- TEXT SEGMENT -

--- START ---

Learning Through Make-Believe

When the Primary School’s new Center of Disguise opened in April, students were asked to describe a disguise. ”It’s like when one hides, like a grasshopper. Like camouflage,” said one student. “It means to be dressed up,” remarked another.
 
A disguise is used to give oneself a new appearance, and can help create a new persona, and change the way one acts and speaks. 
 
You may be thinking back to your own childhood and the disguises you wore – those of a superhero, a veterinarian, a teacher, or even an astronaut. You created and gathered props and costumes, and acted out the knowledge you had of that particular character. Along the way, you may have also learned that playing with others could be frustrating, but learned to work through that frustration.

--- END ---

- EXERCISE AIM -
According to the text on learning through make-believe, in which month did the Primary School's new Center of Disguise open?

- EXCERPTED RECORDS -
--- START ---

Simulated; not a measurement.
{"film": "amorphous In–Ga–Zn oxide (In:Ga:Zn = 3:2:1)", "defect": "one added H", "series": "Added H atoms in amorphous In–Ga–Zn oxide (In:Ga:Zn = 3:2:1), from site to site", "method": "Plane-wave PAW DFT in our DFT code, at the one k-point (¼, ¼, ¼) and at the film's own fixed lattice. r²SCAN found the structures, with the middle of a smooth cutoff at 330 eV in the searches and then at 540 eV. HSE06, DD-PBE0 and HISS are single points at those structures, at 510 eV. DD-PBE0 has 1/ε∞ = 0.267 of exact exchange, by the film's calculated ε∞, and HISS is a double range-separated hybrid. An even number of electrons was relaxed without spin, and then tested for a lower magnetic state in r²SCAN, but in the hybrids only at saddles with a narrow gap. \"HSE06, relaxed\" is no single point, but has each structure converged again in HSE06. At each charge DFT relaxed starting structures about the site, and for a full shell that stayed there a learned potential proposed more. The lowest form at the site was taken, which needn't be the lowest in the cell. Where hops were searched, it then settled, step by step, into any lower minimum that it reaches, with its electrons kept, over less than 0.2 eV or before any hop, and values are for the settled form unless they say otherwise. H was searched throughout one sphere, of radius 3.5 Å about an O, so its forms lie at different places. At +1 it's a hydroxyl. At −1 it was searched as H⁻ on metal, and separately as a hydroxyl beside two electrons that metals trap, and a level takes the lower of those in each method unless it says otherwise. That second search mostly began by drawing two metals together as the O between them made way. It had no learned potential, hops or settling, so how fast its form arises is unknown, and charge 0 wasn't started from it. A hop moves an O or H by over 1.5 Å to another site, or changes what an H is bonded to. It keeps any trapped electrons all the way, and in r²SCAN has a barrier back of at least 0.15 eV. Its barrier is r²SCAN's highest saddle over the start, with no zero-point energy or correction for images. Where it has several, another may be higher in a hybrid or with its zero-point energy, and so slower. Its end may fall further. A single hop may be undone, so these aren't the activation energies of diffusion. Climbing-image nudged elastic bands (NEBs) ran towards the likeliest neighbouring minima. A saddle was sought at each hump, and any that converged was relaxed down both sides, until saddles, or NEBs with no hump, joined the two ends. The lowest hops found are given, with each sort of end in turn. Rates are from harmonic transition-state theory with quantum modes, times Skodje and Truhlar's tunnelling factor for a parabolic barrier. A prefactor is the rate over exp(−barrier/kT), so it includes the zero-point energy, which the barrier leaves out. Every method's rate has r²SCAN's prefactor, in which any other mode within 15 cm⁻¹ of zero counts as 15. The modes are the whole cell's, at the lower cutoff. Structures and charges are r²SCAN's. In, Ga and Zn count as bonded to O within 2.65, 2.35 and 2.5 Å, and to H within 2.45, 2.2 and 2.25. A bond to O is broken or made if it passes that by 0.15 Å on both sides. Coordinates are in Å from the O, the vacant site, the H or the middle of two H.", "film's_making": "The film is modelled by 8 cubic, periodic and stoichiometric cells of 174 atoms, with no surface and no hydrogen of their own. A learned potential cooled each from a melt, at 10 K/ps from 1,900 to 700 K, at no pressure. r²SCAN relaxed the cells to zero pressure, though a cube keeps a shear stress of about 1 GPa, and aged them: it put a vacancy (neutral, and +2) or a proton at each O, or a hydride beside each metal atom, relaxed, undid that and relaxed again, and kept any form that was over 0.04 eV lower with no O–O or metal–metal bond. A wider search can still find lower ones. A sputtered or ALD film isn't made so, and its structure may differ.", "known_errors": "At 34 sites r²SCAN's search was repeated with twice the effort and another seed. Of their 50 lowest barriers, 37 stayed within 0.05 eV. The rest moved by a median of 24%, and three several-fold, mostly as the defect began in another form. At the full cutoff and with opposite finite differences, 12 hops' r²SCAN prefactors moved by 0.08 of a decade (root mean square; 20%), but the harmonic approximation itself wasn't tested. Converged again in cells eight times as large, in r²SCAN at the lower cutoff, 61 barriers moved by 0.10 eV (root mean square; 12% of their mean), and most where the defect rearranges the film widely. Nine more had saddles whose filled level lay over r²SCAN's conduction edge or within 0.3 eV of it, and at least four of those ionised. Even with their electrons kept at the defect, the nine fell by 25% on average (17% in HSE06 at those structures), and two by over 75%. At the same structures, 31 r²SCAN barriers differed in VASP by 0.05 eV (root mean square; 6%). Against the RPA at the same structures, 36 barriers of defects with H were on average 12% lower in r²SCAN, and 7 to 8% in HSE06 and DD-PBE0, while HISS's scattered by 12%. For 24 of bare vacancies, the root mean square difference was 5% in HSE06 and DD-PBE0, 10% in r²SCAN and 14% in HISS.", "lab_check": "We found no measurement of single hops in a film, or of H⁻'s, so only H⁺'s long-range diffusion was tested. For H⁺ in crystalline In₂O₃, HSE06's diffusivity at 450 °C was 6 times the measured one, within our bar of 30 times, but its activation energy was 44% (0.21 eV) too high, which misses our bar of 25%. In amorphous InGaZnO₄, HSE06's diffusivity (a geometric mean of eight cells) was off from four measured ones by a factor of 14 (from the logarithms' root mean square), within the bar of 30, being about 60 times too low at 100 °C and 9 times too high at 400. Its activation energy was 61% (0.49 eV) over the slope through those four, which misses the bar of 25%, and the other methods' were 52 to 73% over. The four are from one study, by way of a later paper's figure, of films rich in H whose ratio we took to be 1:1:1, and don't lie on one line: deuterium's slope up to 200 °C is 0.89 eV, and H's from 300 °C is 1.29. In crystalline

--- END ---
--- START ---

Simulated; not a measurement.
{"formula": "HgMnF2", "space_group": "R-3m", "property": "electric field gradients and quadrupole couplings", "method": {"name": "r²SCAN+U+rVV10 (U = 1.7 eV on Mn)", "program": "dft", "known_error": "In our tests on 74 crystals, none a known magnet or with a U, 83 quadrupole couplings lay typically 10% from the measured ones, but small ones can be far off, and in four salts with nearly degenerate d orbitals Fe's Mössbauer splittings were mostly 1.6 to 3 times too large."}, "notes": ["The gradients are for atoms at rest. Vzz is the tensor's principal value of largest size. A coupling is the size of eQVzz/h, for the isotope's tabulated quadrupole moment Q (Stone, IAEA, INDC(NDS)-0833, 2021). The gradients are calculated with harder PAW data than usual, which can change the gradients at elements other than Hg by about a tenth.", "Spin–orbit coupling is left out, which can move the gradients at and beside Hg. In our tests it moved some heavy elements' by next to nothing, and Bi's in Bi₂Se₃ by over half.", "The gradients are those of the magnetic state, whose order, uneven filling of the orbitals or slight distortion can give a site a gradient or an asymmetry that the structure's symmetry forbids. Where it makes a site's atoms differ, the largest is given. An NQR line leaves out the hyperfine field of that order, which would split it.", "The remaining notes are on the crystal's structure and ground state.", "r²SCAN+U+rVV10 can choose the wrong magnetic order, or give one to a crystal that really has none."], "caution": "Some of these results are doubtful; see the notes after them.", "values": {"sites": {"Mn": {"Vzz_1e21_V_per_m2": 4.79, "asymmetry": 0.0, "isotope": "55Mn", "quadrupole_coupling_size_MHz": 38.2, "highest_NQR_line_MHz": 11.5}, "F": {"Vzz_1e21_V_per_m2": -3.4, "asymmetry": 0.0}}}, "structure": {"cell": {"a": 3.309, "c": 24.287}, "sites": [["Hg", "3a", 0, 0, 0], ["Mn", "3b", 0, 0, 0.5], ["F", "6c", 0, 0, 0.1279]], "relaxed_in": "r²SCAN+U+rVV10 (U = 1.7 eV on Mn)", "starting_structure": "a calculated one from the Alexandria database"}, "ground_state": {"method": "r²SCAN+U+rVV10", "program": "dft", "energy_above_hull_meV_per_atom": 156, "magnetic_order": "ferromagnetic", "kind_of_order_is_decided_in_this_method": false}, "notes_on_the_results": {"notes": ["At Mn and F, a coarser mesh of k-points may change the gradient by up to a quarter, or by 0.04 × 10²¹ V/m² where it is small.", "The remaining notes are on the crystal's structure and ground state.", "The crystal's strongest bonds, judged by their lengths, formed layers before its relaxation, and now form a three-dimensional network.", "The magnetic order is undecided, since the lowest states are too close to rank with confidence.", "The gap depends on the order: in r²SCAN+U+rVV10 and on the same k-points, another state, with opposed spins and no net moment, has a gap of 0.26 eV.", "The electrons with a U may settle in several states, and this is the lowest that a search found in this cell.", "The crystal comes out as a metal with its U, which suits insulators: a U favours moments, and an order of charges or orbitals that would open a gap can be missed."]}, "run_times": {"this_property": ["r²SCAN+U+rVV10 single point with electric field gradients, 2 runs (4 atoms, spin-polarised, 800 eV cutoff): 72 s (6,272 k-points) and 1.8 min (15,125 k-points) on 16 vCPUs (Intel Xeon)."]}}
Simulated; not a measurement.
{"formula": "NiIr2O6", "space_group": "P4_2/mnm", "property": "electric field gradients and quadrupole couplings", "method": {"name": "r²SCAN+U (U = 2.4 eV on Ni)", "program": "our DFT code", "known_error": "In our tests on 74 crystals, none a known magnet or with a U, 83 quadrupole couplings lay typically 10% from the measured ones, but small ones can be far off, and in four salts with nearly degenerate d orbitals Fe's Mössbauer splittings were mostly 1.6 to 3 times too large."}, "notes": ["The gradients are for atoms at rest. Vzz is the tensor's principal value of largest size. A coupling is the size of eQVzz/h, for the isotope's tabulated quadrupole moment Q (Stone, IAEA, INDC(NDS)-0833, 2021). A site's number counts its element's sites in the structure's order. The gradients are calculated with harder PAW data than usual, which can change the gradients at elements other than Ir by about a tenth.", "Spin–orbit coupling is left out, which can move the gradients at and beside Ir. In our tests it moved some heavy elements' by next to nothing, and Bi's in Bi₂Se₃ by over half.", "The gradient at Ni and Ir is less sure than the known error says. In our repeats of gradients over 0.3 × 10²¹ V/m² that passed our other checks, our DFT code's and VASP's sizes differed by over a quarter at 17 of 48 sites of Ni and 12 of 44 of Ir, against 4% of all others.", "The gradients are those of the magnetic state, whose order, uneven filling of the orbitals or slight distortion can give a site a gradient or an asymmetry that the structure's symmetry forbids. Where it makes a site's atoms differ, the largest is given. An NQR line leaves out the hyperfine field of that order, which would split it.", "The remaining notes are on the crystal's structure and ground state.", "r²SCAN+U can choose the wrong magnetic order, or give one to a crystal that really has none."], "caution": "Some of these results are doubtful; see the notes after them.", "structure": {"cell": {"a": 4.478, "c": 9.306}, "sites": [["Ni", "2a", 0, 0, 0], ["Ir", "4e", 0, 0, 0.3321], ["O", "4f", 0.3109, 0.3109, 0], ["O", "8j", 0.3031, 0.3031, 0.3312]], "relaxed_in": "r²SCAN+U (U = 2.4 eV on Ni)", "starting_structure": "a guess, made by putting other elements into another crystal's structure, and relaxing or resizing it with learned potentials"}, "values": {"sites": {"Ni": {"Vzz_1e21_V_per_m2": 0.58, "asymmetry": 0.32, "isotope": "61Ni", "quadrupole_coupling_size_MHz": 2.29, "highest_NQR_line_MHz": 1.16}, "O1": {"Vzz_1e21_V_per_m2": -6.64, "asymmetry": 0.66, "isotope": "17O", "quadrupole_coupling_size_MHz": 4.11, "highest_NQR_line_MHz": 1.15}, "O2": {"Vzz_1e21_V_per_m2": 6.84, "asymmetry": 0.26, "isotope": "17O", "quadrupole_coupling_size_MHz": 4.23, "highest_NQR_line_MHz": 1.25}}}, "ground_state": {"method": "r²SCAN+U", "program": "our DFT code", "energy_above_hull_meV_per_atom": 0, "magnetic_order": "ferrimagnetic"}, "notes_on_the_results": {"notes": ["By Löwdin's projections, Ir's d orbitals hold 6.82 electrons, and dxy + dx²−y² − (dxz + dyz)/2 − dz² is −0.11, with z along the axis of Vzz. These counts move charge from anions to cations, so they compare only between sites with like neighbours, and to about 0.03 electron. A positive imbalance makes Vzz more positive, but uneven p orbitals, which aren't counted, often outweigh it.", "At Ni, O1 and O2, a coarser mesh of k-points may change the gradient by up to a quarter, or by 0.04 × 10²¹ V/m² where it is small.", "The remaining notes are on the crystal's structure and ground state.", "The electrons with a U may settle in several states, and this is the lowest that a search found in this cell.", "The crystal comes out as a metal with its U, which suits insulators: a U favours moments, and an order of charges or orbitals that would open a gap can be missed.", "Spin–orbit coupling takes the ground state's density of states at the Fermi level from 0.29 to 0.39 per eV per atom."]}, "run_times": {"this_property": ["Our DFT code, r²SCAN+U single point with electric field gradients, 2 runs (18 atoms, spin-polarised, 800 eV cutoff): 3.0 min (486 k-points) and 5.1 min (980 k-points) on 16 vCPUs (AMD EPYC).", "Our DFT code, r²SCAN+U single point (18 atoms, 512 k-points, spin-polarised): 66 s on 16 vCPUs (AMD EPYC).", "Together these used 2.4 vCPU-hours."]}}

--- END ---

- EXPECTED ANSWER -
April